▶ WORK ORDER
Filter the listing below down to the lines holding the word "What", and copy those lines.

▶ MATERIAL SUPPLIED

kotulskite (PdTe) (space group P63/mmc), neutral Pd vacancy, 32-atom cell / PBEsol / mean density of states in a window of roughly ±0.4 eV centred on E_F 0.514 states/eV per atom
CdCu₂Ca₅ (space group I4/mcm, #140) / r2SCAN / mean density of states in a window of roughly ±0.4 eV centred on E_F 0.654 states/eV per atom
Ti₃NbHfC₅ (space group R3m, #160), neutral H at an interstitial site (Hᵢ), periodic cell with 40 atoms / HSE12 / mean density of states in a window of roughly ±0.4 eV centred on E_F 0.162 states/eV per atom
PtHf₁₀Sb₅ (space group C2, #5), neutral Sb on the Hf site (Sb_Hf) (15-fold site), periodic cell with 32 atoms / r2SCAN / mean density of states in a window of roughly ±0.4 eV centred on E_F 0.590 states/eV per atom
Pt4SSe2Te5 (space group P3m1), neutral Se vacancy (site 2 of 2), 36-atom cell / HSE12s / mean density of states in a window of roughly ±0.4 eV centred on E_F 0.316 states/eV per atom
Ti3Fe8Al (space group P3m1) / PBEsol / mean density of states in a window of roughly ±0.4 eV centred on E_F 1.171 states/eV per atom / electron spin polarization in an energy window around E_F -6.00 % / largest local magnetic moment (spin contribution) 1.177 μ_B
Al₅Cu₇Zr (space group C2, #5), neutral Cu vacancy defect (Vac_Cu) (site 1 of 3), periodic cell with 26 atoms / optB86b-vdW / mean density of states in a window of roughly ±0.4 eV centred on E_F 0.337 states/eV per atom
Pd₅YSi (space group P4/mmm, #123) / r²SCAN+rVV10 / mean density of states in a window of roughly ±0.4 eV centred on E_F 0.161 states/eV per atom
NiY₂Si₂ (space group C2/m, #12) / PBEsol / mean density of states in a window of roughly ±0.4 eV centred on E_F 0.661 states/eV per atom
A15 niobium-germanium (space group Pm3̄n, #223), Nb-site Mg (Mg_Nb), Mg doping level: 16.7% / HISS / mean density of states in a window of roughly ±0.4 eV centred on E_F 0.455 states/eV per atom
Nb₄BaO₆ (space group P4/mmm, #123) / r²SCAN+SOC / mean density of states in a window of roughly ±0.4 eV centred on E_F 0.231 states/eV per atom
1T-hafnium ditelluride, Hf-site Gd (Gd_Hf), 1 of 9 replaced / r²SCAN+D3(BJ) / mean density of states in a window of roughly ±0.4 eV centred on E_F 0.180 states/eV per atom / electron spin polarization in an energy window around E_F 0.66 % / total spin magnetic moment of the cell 6.946 μ_B / largest local magnetic moment (spin contribution) 7.061 μ_B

Simulation summary

[PBEsol] tetragonal Ag₂CdI₄ (silver tetraiodocadmate) (No. 121), -2.4% (100) biaxial strain: energy relative to the unstrained cell = 2.339 meV/atom, mean in-plane stress, positive in tension = -0.453 GPa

MnZn3 [P63/mmc] was studied in r²SCAN, where its theoretical band gap Eg equals 0.0 eV.
Within r²SCAN, Zr3NbNi2 [Fd-3m] is found to have a theoretical band gap Eg of 0.0 eV.
LiLa2O2(AsO4) [P2/c] was studied in HSE06, where its theoretical band gap Eg equals 5.5 eV.
LiWRuRh [F-43m] was studied in HSE06, where its theoretical band gap Eg equals 0.0 eV.
Cs3Rb5(SH)4I4 [P4] was studied in HSE06, where its theoretical band gap Eg equals 4.3 eV.
Within GGA-PBEsol, Pd4Ag3Cd [I4/mmm] is found to have a theoretical band gap Eg of 0.0 eV.
Within HSE06, Ga3N2O2F11 [P-1] is found to have a theoretical band gap Eg of 5.1 eV.
Within r2SCAN+rVV10, HgMoAs2Se2 [P3m1] is found to have a theoretical band gap Eg of 0.6 eV.
Hg2GeTe4 [I-42m] was studied in HSE06, where its theoretical band gap Eg equals 1.1 eV. Experimentally, Hg2GeTe4 (I-4) has a band gap of 0.4 eV (polycrystal, Goldsmid-Sharp estimate from the measured Seebeck maximum).
magnesium bismuthate (Bi2MgO6) [P42/mnm] was studied in HSE06, where its theoretical band gap Eg equals 1.1 eV. Measurements on it find an optical gap of 1.61 eV (diffuse reflectance).
Within HSE06, Na2BiAsS4 [P1] is found to have a theoretical band gap Eg of 1.6 eV.
Within optB86b-vdW, CuSi2 [Cmce] is found to have a theoretical band gap Eg of 0.0 eV.
Within r²SCAN, BaZnSnWO6 [R3m] is found to have a theoretical band gap Eg of 2.6 eV.
ZnGa2GeP4 [I-4] was studied in evGW0, where its theoretical band gap Eg equals 1.9 eV.
Within DD-r2SCANH with spin-orbit coupling, GaAlSi2As2 [P3m1] is found to have a theoretical band gap Eg of 1.6 eV.
Within r²SCAN, Rb4CuCdSnSb [Pmma] is found to have a theoretical band gap Eg of 0.6 eV.
Mg2CdCl6 [C2/m] was studied in HSE06+D3, where its theoretical band gap Eg equals 5.7 eV.
ScGaNb2O8 [Cm] was studied in HSE06, where its theoretical band gap Eg equals 4.9 eV.
Within r²SCAN, Fe4Ni3 [P-1] is found to have a theoretical band gap Eg of 0.0 eV.
Within HSE06, Ra7Th(BO3)6 [R-3] is found to have a theoretical band gap Eg of 5.3 eV.
Within r²SCAN, Y3InRh4O12 [Pmc21] is found to have a theoretical band gap Eg of 1.3 eV.
Within HSE06, Gd9Ti6NbO28 [R-3m] is found to have a theoretical band gap Eg of 4.4 eV.
Ca3Ta2Nb2O8F2 [P21/m] was studied in HSE06, where its theoretical band gap Eg equals 2.0 eV.
Within HSE06, NaLu3Si2O9 [P21/c] is found to have a theoretical band gap Eg of 5.7 eV.
Ga2Al4O9 [P-3c1] was studied in HSE06, where its theoretical band gap Eg equals 6.6 eV.
TiRuP4 [P2/m] was studied in HSE06, where its theoretical band gap Eg equals 0.0 eV.
Cd3ZnSe4 [P-43m] was studied in HSE06, where its theoretical band gap Eg equals 1.7 eV.
Within r²SCAN, CsHf3Bi4Te [P6/mmm] is found to have a theoretical band gap Eg of 0.0 eV.
Within r²SCAN, Cs6GaO3 [Immm] is found to have a theoretical band gap Eg of 0.0 eV.
Within HSE06, MgNi3O7 [P-1] is found to have a theoretical band gap Eg of 2.7 eV.
Na2HgCd3Te5 [P-1] was studied in r²SCAN, where its theoretical band gap Eg equals 1.8 eV.
Within evGW0, WMoO6 [Pm] is found to have a theoretical band gap Eg of 3.4 eV.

Simulation summary

- monoclinic Cs₂SnSiTe₄ (space group No. 14): r²SCAN+rVV10 formation energy -0.7 eV/atom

Simulation summary

Task: estimate the r²SCAN result for Ag7Li [Fm-3m].
Answer: net magnetic moment μ 0.0 μB per atom

Task: estimate the HSE result for ordered Ba0.5Sr0.5O [Pmmn].
Answer: net magnetic moment μ 0.0 μB per atom

Q: What does r²SCAN give for PtBa2 [P-3m1]?
A: The electron-phonon resistivity at 300 K is 21 uOhm cm.

Q: What does r2SCAN+rVV10 give for K2MnTe2 [Ibam]?
A: The E_form is -1.1 eV/atom.

Task: estimate the r2SCAN+rVV10 result for NaBa4Nb3S12 [P1].
Answer: E_form -1.7 eV/atom

Task: estimate the PBEsol with the coupling to phonons result for Al2GaY5Si7 [P-6m2].
Answer: electronic heat capacity coefficient γel 23.25 mJ/(mol K²)

Task: estimate the r2SCAN+rVV10 result for SnPb3S3I2 [P3m1].
Answer: E_hull (compound itself excluded from the hull) 44 meV atom⁻¹

Task: estimate the PET-MAD, harmonic (on a structure that the potential relaxed and DFT didn't) result for Sn4In2ScTh [I4/mmm] (element: Sc).
Answer: minimum optical mode frequency at Γ from a machine-learning force field (MLFF, imaginary modes negative) -18 1/cm, ω_max(Γ) (MLIP, no LO-TO splitting) 155 1/cm, lowest vibrational wavenumber among modes that double the unit cell (machine-learned force field, negative when imaginary) -39 1/cm, wavenumber of the largest imaginary mode from a machine-learned force field (written as negative, 0 if absent) -39 1/cm and MLIP maximum phonon frequency 155 1/cm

First-principles data

1. Nb₁₄WFe [P4/mmm, #123], neutral antisite Fe on the Nb sublattice (site 2 of 5), calculated in a cell of 32 atoms: r2SCAN-L density of states within about 0.4 eV of the Fermi energy 1.075 states/eV per atom
2. La₈GeP₃Te₄ [R-3m, #166], I atom occupying a Te lattice site (site 1 of 2), substituted fraction x = 1/8: r2SCAN substitution energy 0.72 eV
3. Sc8P3Te3S [R-3m], neutral P vacancy, 30-atom cell, from the pure elements: PET-MAD-S 1.6 (machine-learned potential) formation enthalpy 4.21 eV
4. Al2O3 [C2/c], (010) surface, 5.7 Å film: HSE06 calculated electronic band gap 5.09 eV [experiment: bulk Al2O3 (α, R-3c): band gap 8.8 eV (direct)]
5. TiTaC₂ [R-3m, #166], Mo atom occupying a Ti lattice site (site 2 of 3), x_Mo = 8.33%: r2SCAN density of states within about 0.4 eV of the Fermi energy 0.283 states/eV per atom
6. ScFe₂Al₄ [I4/mmm, #139], Zn atom occupying an Al lattice site, substituted fraction x = 1/16: r2SCAN density of states within about 0.4 eV of the Fermi energy 0.526 states/eV per atom, DOS spin polarization near EF -14.32 %, total spin moment per cell 17 Bohr magnetons, maximum spin magnetic moment on a single atom 2.389 Bohr magnetons
7. BaSr₃RhAu [Pmm2, #25]: PET-OMat-S (machine-learned potential) (remark: doubtful: the cell and its end members may not have kept one structure) ΔH_mix relative to Sr₄RhAu (P4/mmm) and Ba₄RhAu (P4/mmm) -0.282 meV per atom
8. LiSr₄Fe₃O₁₂ [Im-3m, #229], neutral missing O atom (next to 1 Fe), calculated in a cell of 40 atoms: PBEsol density of states within about 0.4 eV of the Fermi energy 0.183 states/eV per atom, DOS spin polarization near EF -0.65 %, maximum spin magnetic moment on a single atom 2.476 Bohr magnetons
9. K₂RbTlCd₂Si₂S₈ [P222, #16]: r2SCAN volume 24.9 A^3/atom
10. InCrO2 [R-3m], Mg substituting for In, 1 in 7: r2SCAN (remark: doubtful: it includes the strain energy of another functional's geometry) substitution energy -0.89 eV
11. HfIrGa₅ [P4/mmm, #123], neutral antisite Ga on the Ir sublattice, relative to the pure elements, supercell of 28 atoms: PBEsol formation enthalpy 2.59 eV
12. Ta4Pt5Zn [P4/mmm], (101) surface, 5.6 Å film: HSE06 (remark: doubtful) density of states within about 0.2 eV of the Fermi energy 0.498 states/eV per atom
13. CuBSSe [Cc, #9], Cl atom occupying a S lattice site, substituted fraction x = 1/10: PBEsol total spin moment per cell 1 Bohr magnetons, maximum spin magnetic moment on a single atom 0.181 Bohr magnetons
14. Mn₃Pt [Pm-3m, #221], (111) surface plane, 8.3 Å slab: PBEsol (remark: doubtful) mean distance to the closest neighbouring atom 2.417 angstrom, slab thickness between the outermost nuclei 6.383 angstrom, shortest interatomic contact 2.377 angstrom
15. HfSnS₄ [Imma, #74]: LAK electron effective mass m* 0.28 m₀
16. SrAl [P6₃/mmc, #194], (10-10) surface plane, 7.7 Å slab: r2SCAN surface formation energy 0.84 J m-2
17. BiSF [Pnma, #62], nanosheet, 2 monolayers: rVV10 harmonic average of the effective mass of holes over crystal directions 2.006 m₀
18. Sr₅CaZn₄Ga₂ [P3m1, #156]: MACE-MPA-0 (machine-learned potential) ΔHf -0.26 eV/atom
19. Fe₂PtPd [P4/mmm, #123], (110) surface plane, 9.5 Å slab: PBEsol calculated electronic band gap 0.00 eV
20. BaSrIn [F-43m, #216], (110) surface plane, 14.4 Å slab: HSE03 calculated electronic band gap 0.00 eV
21. BaClBr [Pnma, #62], neutral missing Ba atom, relative to the pure elements, supercell of 24 atoms: SevenNet-l3i5 (machine-learned potential) formation enthalpy 7.42 eV
22. Ir₇Al [Fm-3m, #225], Zn atom occupying an Al lattice site, substituted fraction x = 1/4: PBEsol (remark: doubtful) density of states within about 0.4 eV of the Fermi energy 0.801 states/eV per atom
23. Au₂Zn₂In [P4/mbm, #127], neutral antisite Au on the In sublattice, relative to the pure elements, supercell of 30 atoms: PET-OMAD-S (machine-learned potential) formation enthalpy -0.13 eV
24. CaRuCoSi₂ [I-4m2, #119], (100) surface plane, 10.0 Å slab: HSE06 work function φ 4.15 eV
We ran PBEsol on Cd1 K1 Li1 Te2 (I-4m2, #119) (lattice parameters set to KLiMgTe2 values) and found that its theoretical minimum direct energy gap is 1.303 eV.
We ran HSE06 on ordered Mg0.8Zn0.2O (R-3m, #166) (under biaxial strain of -0.8% in the (0001) plane) and found that its theoretical minimum direct energy gap is 5.383 eV.
When ordered GaAs0.8Sb0.2 (I-4m2, #119) (lattice parameters set to Al5As4Sb values) is calculated with WC (remark: doubtful: the gap is so narrow that the bands may be crossed or inverted), the theoretical minimum direct energy gap is 0.078 eV.
When HfS2 (hafnium(IV) sulfide) (R-3m, #166) (at 0.5 GPa) is calculated with GW (G0W0 from r²SCAN), the theoretical minimum direct energy gap is 3.325 eV.
When ordered In0.25Ga0.5Al0.25As (Pmm2, #25) (under biaxial strain of +1.6% in the (100) plane) is calculated with M08-HX, the theoretical minimum direct energy gap is 3.479 eV.
When Bi1 I1 Mg1 S2 (C2/m, #12) is calculated with HSE06, the theoretical minimum direct energy gap is 2.578 eV.
We ran HSE06 on Cd1 Cu2 S2 Sn1 Te2 (Fmm2, #42) (at 1 GPa) and found that its theoretical minimum direct energy gap is 0.587 eV.
When Li1 N1 Sr1 (P42/mmc, #131) is calculated with evGW0@r²SCAN, the theoretical minimum direct energy gap is 1.604 eV.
DFT results

We ran MACE-MPA-0 (machine-learned potential) on Cd2Zn4S3Se3 in Cm and found that its bulk modulus is 54 GPa.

Simulation summary

Calculations on an O atom (bonded to 1 In, 2 Ga and 1 Zn at 1.85 to 2.40 Å) in glassy InGaZnO4 (pristine, quenched model 1) with r2SCAN with semicore states (remark: such values missed their lab check; a learned potential made the glass) yield an oxygen-17 quadrupolar coupling C_Q of 3.99 MHz.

DFT results

Formula, Case, Functional, Remark, Energy of mixing from MoO2 and NbO2 as such sheets [meV/atom]
NbMoO4, sheet, MACE-MPA-0 (machine-learned potential), doubtful: the cell and its end members may not have kept one structure, 18.34
MoNb3O8, two-dimensional structure, GGA-PBEsol, doubtful: the cell and its end members may not have kept one structure, 3.929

First-principles data

PBEsol predicts that GaAl2N2As (space group P3m1) has an average volume per atom of 13.9 A^3/atom. TM predicts that V2CrB6 (space group P6/mmm, #191) has an average volume per atom of 7.7 A^3/atom. When SrZrO3 (Pnma) is measured, the volume is 13.79 Å³/atom (diffraction). r2SCAN+rVV10 predicts that SrZrO3 (space group R-3) has an average volume per atom of 14.9 A^3/atom. MACE-MPA-0 (machine-learned potential) predicts that LaPtAlO6 (space group P312, #149) has an average volume per atom of 13.2 A^3/atom. r2SCAN predicts that Sn6Ge5Si (space group P3m1) (-1.6% biaxial strain in the (0001) plane) has an average volume per atom of 27.9 A^3/atom. PBEsol gives BaVAsO6 (space group P312) an average volume per atom of 13.8 A^3/atom. r2SCAN+D3(BJ) gives AsSe2 (space group R-3m, #166) an average volume per atom of 23.2 A^3/atom. Experimentally, Mo (Im-3m) has a volume of 15.59 Å³/atom (diffraction). SCAN+rVV10 gives omega-molybdenum an average volume per atom of 15.8 A^3/atom. LAK predicts that B7N2P5 (space group I-4m2, #119) has an average volume per atom of 10.1 A^3/atom. HSE06 predicts that Ti3V3Ir2 (space group R32, #155) has an average volume per atom of 14.3 A^3/atom. PBEsol predicts that ordered PbZnS1.5Te0.5 (space group Amm2, #38) has an average volume per atom of 26.9 A^3/atom. PBEsol gives HfTi2VO8 (space group C222) (-0.8% biaxial strain in the (100) plane) an average volume per atom of 11.7 A^3/atom. HSE06 predicts that TiNbMo5 (space group Fmm2, #42) has an average volume per atom of 15.8 A^3/atom. PBEsol gives Ta11W (space group Cmmm, #65) an average volume per atom of 17.5 A^3/atom. r2SCAN predicts that TiWNiAl5 (space group P2, #3) has an average volume per atom of 14.5 A^3/atom. B1WC predicts that Rb3CrH6 (space group Fm-3m) has an average volume per atom of 16.6 A^3/atom. SOGGA predicts that Ta2MnNi (space group P4/mmm, #123) has an average volume per atom of 13.9 A^3/atom. LDA gives TiMnTe8 (space group P422) an average volume per atom of 27.9 A^3/atom. HSE06 gives BaRhPb3 (space group I4mm, #107) an average volume per atom of 28.9 A^3/atom. PET-OMAD-S (machine-learned potential) gives Ru3Ir (space group P3m1) (-2.4% biaxial strain in the (0001) plane) an average volume per atom of 13.0 A^3/atom. PBEsol predicts that anti-CdI2-type dititanium monoxide (-3% uniaxial strain along [1-100]) has an average volume per atom of 11.7 A^3/atom. HSE06+D3(BJ) gives C6H16Al2Cl4N2 (space group P-1, #2) (at 0.5 GPa) an average volume per atom of 10.7 A^3/atom. r2SCAN predicts that Ba2Pd4Zn3Ga (space group P-4m2, #115) has an average volume per atom of 21.1 A^3/atom. r2SCAN+rVV10 predicts that CrSiS3 (space group R-3, #148) (remark: not the ground state) has an average volume per atom of 18.9 A^3/atom.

DFT results

DFT (PBEsol) run on PbMgFeH6 in F-43m, no. 216 finished: calculated band gap = 0.54 eV
WC run on GaBN2 in P3m1, no. 156 finished: volume = 8.8 Å³ per atom
DFT (r2SCAN) run on Ba3GaPO7 in P63mc, no. 186 (remark: doubtful: it includes the strain energy of another functional's geometry) finished: energy of formation = -2.84 eV per atom
DFT (PBE) run on ordered Ta1.5Nb1.5RuC2 in P-3m1, no. 164, ε = +2% along [1-100], all other strain components zero finished: mean distance to the nearest neighbour = 2.286 Å, shortest distance from Ru to its first shell of neighbours = 2.759 Å, longest distance from Ru to its first shell of neighbours = 3.174 Å
PBE+U run on YCr2SbO6 in C2/c finished: energy of formation = -2.39 eV per atom
GLLB-SC run on ordered Sn1.5Ge1.5N4 in C2, no. 5, ε_[100] = +1%, uniaxial finished: calculated band gap = 1.68 eV
PBE+D3(BJ) run on CuAsBr4 in C2/m, no. 12, at p = 1.5 GPa (remark: without LO-TO splitting) finished: top optical phonon = 227 cm⁻¹
HSE06@PBE run on LiH2OI in Cmcm finished: calculated band gap = 4.80 eV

Computed values

Formula  Symmetry  Case  Functional  Remark  Result
L12 TiCo3  Pm-3m  Re substituting for Co, 16.7% Re  DFT (PBEsol)  -  average distance from the dopant site to its 12 nearest neighbors 2.546 Å; relative change in volume per atom 4.906 %
indium bismuthide (11-20) surface  No. 187  film 5.1 angstroms in thickness  HSE06 hybrid DFT  doubtful  N(E) within ~0.2 eV of EF 0.464 states/eV per atom
CoIr2Mo  No. 139  -  r2SCAN meta-GGA  -  cell parameter a 3.832 Å; cell parameter along the c axis 7.498 Å
RuN2  Pnnm  (100) surface, 4.1 Å film  r2SCAN meta-GGA  -  N(E) within ~0.2 eV of EF 0.604 states/eV per atom
CaIn6Y  No. 123  point defect La_Y, substitution level 1/4  r2SCAN meta-GGA  -  cell parameter a 4.670 Å; cell parameter along the c axis 9.322 Å; average distance from the dopant site to its 12 nearest neighbors 3.344 Å; relative change in volume per atom 1.324 %
AsMgPd2  -  film, in (001) orientation,, slab thickness of about 8 Å, surface indexed in the ordered cell  HSE06 hybrid DFT  -  E_vac − EF 4.6 eV
La2Mg (100) surface  No. 63  film 3.8 angstroms in thickness  r2SCAN meta-GGA  doubtful  N(E) within ~0.2 eV of EF 1.469 states/eV per atom
CaGa2Pt2Sc  No. 164  point defect Nb_Sc, substitution level 1/6  r²SCAN+SOC  doubtful: it includes the strain energy of another functional's geometry  substitution energy E_sub 1.7 eV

▶ EXERCISE RESULT
Q: What does r²SCAN give for PtBa2 [P-3m1]?
Q: What does r2SCAN+rVV10 give for K2MnTe2 [Ibam]?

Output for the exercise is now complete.